▶ YOUR TASK:
Use the forum thread about a JSON decoding problem with a server response to answer these short questions.
(a) Which response code is reported?
(b) Which task ID is passed to xcom_pull in the code?
(c) Whose examples seemed to have Python string encoding problems?

No, this is a real response from the server. This response is pushed to airflow's xcom and then I read it. The response code is 200, and the response text itself is what I’ve shared.

Can you run this:

response = kwargs['ti'].xcom_pull(task_ids='get_run_list')
print(repr(response))
json.loads(response) 

(With a real request, not with a string literal in the code.)

Does it work? What does it print?

But we haven’t seen that. It is significant exactly how the text is encoded in the response. Can you actually show the repr() of the response rather than from something typed in?

I am having the same issue you had a year ago, but I don’t see any solution from this email chain. How did you resolve this issue? Thanks!

The examples from @lamtodor seemed to have Python string encoding problems, in that the failing examples were (to my eye) incorrectly written in their Python code. We never saw the raw server responses which were giving the error. So we don’t actually know what came from his server.

If you’re encountering a JSON decoding problem with a server response, please show us the raw server response, and the Python code you’re using to parse it.

▶ AVAILABLE DATA:
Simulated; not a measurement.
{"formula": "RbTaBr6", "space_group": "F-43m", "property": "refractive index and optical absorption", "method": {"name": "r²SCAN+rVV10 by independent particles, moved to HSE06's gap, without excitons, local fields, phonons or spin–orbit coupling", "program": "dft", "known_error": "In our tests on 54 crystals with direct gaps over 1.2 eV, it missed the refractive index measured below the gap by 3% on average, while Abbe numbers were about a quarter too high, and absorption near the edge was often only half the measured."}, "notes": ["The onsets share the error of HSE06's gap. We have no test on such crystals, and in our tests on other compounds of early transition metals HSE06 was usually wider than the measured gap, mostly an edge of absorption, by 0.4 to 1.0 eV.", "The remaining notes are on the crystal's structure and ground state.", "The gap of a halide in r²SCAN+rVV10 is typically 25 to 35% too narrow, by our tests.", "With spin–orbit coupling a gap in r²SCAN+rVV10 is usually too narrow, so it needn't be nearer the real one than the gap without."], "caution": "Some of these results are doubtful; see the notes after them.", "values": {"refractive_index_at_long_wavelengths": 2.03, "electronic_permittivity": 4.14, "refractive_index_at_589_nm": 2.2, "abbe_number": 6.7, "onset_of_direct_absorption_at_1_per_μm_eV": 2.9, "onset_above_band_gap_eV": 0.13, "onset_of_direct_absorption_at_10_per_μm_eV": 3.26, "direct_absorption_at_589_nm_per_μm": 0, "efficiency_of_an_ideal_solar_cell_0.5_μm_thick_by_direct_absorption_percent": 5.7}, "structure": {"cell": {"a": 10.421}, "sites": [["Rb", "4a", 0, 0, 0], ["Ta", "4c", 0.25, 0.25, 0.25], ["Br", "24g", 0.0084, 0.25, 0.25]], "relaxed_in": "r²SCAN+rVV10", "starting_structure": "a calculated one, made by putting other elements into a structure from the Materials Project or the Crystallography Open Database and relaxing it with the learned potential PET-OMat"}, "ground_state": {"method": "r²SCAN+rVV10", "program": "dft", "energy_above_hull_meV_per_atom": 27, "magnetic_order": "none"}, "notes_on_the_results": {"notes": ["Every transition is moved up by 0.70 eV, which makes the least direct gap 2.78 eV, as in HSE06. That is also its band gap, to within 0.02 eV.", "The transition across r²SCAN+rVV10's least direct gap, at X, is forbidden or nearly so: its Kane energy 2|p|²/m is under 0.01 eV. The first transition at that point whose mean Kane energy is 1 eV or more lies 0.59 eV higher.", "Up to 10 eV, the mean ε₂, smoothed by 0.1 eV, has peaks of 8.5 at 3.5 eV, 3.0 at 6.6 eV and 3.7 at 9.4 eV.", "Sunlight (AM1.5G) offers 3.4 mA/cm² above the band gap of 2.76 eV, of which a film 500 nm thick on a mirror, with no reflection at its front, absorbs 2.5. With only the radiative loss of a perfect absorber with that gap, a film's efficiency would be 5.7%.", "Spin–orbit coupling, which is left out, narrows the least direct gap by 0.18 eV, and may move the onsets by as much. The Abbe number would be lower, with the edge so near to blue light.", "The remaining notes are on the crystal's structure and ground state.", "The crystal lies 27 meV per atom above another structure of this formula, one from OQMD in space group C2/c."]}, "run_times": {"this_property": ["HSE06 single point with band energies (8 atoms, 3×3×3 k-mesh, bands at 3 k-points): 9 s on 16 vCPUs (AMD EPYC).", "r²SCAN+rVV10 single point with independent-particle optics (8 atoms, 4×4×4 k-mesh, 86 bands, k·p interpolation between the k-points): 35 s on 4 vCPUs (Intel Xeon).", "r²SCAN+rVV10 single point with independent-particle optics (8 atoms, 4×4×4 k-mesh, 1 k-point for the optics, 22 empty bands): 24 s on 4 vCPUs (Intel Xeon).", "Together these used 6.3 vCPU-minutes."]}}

▶ RESPONSE:
(a) 200
(b) get_run_list
(c) @lamtodor's